House hunting in Chicago is difficult.
To be fair, house hunting in any market is difficult. House hunting in this economy is difficult. But as a twenty six year old who has spent the majority of his life in a rural setting, my situation has created several extraneous issues.
First, let me provide some context. My wife and I have been living with her parents in suburban Chicago for the last few months. We are ever-thankful for the subsidized housing, but are now in a position to start looking for our own place. As we've day-dreamed and wishfully thought about what we're looking for in a house, Annie and I have come up with a checklist of wants and needs:
1+ Car garage
A good neighborhood (you know, minimal amounts of drug-busts, violent crimes, etc)
Within our price range
We know that we arent going to find all of these things, but we're hopeful that, if we aim high, we might be able to stumble upon a property that fits our needs.
So we've been on the lookout for that perfect property. Scanning the real estate listings, Craig's list, and even flipping through the classifieds of the daily paper, we are doing all we can to find that home-sweet-home. And a few times, we've thought that we had found it. The price was right, the pictures looked nice, and there were minimal remodelling jobs that needed done. We could live with that.
And yet something felt too good to be true. I didn't know the area that well, so I shot an email over to a friend who'd been living in the city for a few years.

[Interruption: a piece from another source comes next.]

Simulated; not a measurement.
{"formula": "ZrCu2As2", "space_group": "P-3m1", "property": "relaxed structure and formation energy", "method": {"name": "r²SCAN", "program": "dft", "known_error": "On compounds other than oxides and halides in our tests, it missed measured formation enthalpies by 0.06 eV per atom and volumes by 1.6% on average. Its competing phases and elements may have used any of our builds. Put on one zero, their energies agreed within 0.13 meV per atom in nine of ten, but about one magnetic run in fifty ended in another state."}, "notes": ["A learned potential took the relaxation's first steps, and DFT finished it. No distortion of lower symmetry was looked for, except any that an order of spins or orbitals brings, so the crystal may be unstable against one.", "The hull is built from a list of measured and predicted phases of these elements, in the same method. Most of those were relaxed by a learned potential and then loosely by DFT, which in a few left the potential's cell as it was.", "In our tests the cohesive energies of 22 transition metals missed by 0.4 eV per atom on average, and a compound carries its elements' errors in proportion.", "The states at the Fermi level are averaged over about 0.1 eV.", "The formation energy is relative to ω-Zr (lower in r²SCAN than its usual form), fcc Cu and black As (not its usual form).", "Our list of phases has no other structure of this formula, so none was compared."], "values": {"formation_energy_eV_per_atom": -0.577, "energy_above_hull_meV_per_atom": 0, "cohesive_energy_eV_per_atom": 4.42, "band_gap_eV": 0.0, "states_at_fermi_level_per_eV_per_atom": 0.12, "unenhanced_sommerfeld_coefficient_mJ_per_K2_per_mol_of_atoms": 0.29, "density_g_per_cm3": 7.14, "volume_Å3_per_atom": 17.12, "magnetic_order": "none", "dimensions_of_bonding": 3, "is_polar": false, "nearest_neighbours_Å": {"Cu–As": 2.39, "Zr–As": 2.77}, "neighbours": {"Zr": "6 As at 2.77 Å and 6 Cu at 3.23 Å [ZrAs₆ octahedron]", "Cu": "4 As (3 at 2.39 and 1 at 2.48 Å), 3 Cu at 2.88 Å and 3 Zr at 3.23 Å [CuAs₄ tetrahedron]", "As": "4 Cu (3 at 2.39 and 1 at 2.48 Å) and 3 Zr at 2.77 Å"}, "shortest_distances_of_other_pairs_Å": {"Zr–Zr": 3.95}, "lowest_mixture_of_other_formulas": [{"formula": "ZrAs2", "space_group": "Pnma", "share_of_atoms": 0.6, "formation_energy_eV_per_atom": -0.959, "structure_is_from": "the Materials Project"}, {"formula": "Cu", "share_of_atoms": 0.4}], "energy_above_that_mixture_meV_per_atom": -2}, "structure": {"cell": {"a": 3.947, "c": 6.345}, "sites": [["Zr", "1a", 0, 0, 0], ["Cu", "2d", "1/3", "2/3", 0.3609], ["As", "2d", "1/3", "2/3", 0.7512]], "relaxed_in": "r²SCAN", "before_relaxation": {"source": "a calculated one from the Alexandria database", "space_group": "P-3m1", "cell": {"a": 3.978, "c": 6.38}, "sites": [["Zr", "1a", 0, 0, 0], ["Cu", "2d", "1/3", "2/3", 0.358], ["As", "2d", "1/3", "2/3", 0.7513]]}}, "notes_on_the_results": {"notes": ["Through its 6 As, Zr shares edges with 6 Zr and 6 Cu, and corners with 12 Cu. Through its 4 As, Cu shares edges with 3 Zr and 3 Cu, and corners with 6 Zr and 6 Cu (Cu–As–Cu 112°).", "The relaxed crystal is itself among the listed phases, one built by analogy with a form of ZrCu₂P₂.", "No lower state came from starting with parallel spins.", "It has no gap, as the valence and conduction bands overlap, by at least 0.65 eV."]}, "run_times": {"relaxation_and_ground_state": ["The learned potential PET-MAD, first guess at the structure, which DFT may not use (5 atoms): 10 s on 4 vCPUs (AMD EPYC).", "r²SCAN single point, 5 runs (5 atoms): from 8 s (450 k-points, light settings) to 14 s (1,352 k-points) on 4 vCPUs (AMD EPYC), summing to 53 s.", "r²SCAN relaxation (5 atoms, 450 k-points, 6 steps): 16 s on 4 vCPUs (AMD EPYC).", "r²SCAN single point with band energies, 2 runs (5 atoms, 600 k-points): 10 s (bands at 33 k-points) and 18 s (bands at 323 k-points) on 4 vCPUs (AMD EPYC).", "r²SCAN single point with band energies (5 atoms, 600 k-points, bands at 1,006 k-points): 10 s on 16 vCPUs (AMD EPYC).", "Together these used 9.8 vCPU-minutes."]}}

I asked him, "What is wrong with this place? Am I missing something, or is this really a good house to look at?"
He responded almost immediately. The subject line of his email read, "HELL NO! Re: Your thoughts on this neighborhood?" You can guess how the rest of the email read.
But I didn't want to give up hope! Not wanting to admit to myself that this house was actually a lost cause, I decided to check it out using Google Maps' Streetview. As the initial image came into focus, I saw that the front yard was filled with overgrown bushes that seemed to be growing trash like berries. Fast food cups and old wrappers littered the yard. As I panned to the side, the next house down came into view, it's windows boarded up like it had just barely survived Hurricane Katrina. On the front steps, it looked as if two men were playing dice over another mans dead body, while tall-boys of some indeterminate malt liquor rounded out the ensemble.
I resisted the urge to look any further. As my heart settled despondently into my lower intestines, I realized that this house was not going to be an option. I purged any remaining hope from my mind, and set myself back to the task of finding our ever-ellusive dream house.
I still haven't had any luck finding that perfect property, but I keep on searching. I've learned a lot about many Chicago neighborhoods over the last few weeks, so I hope to avoid anymore housing heartbreaks.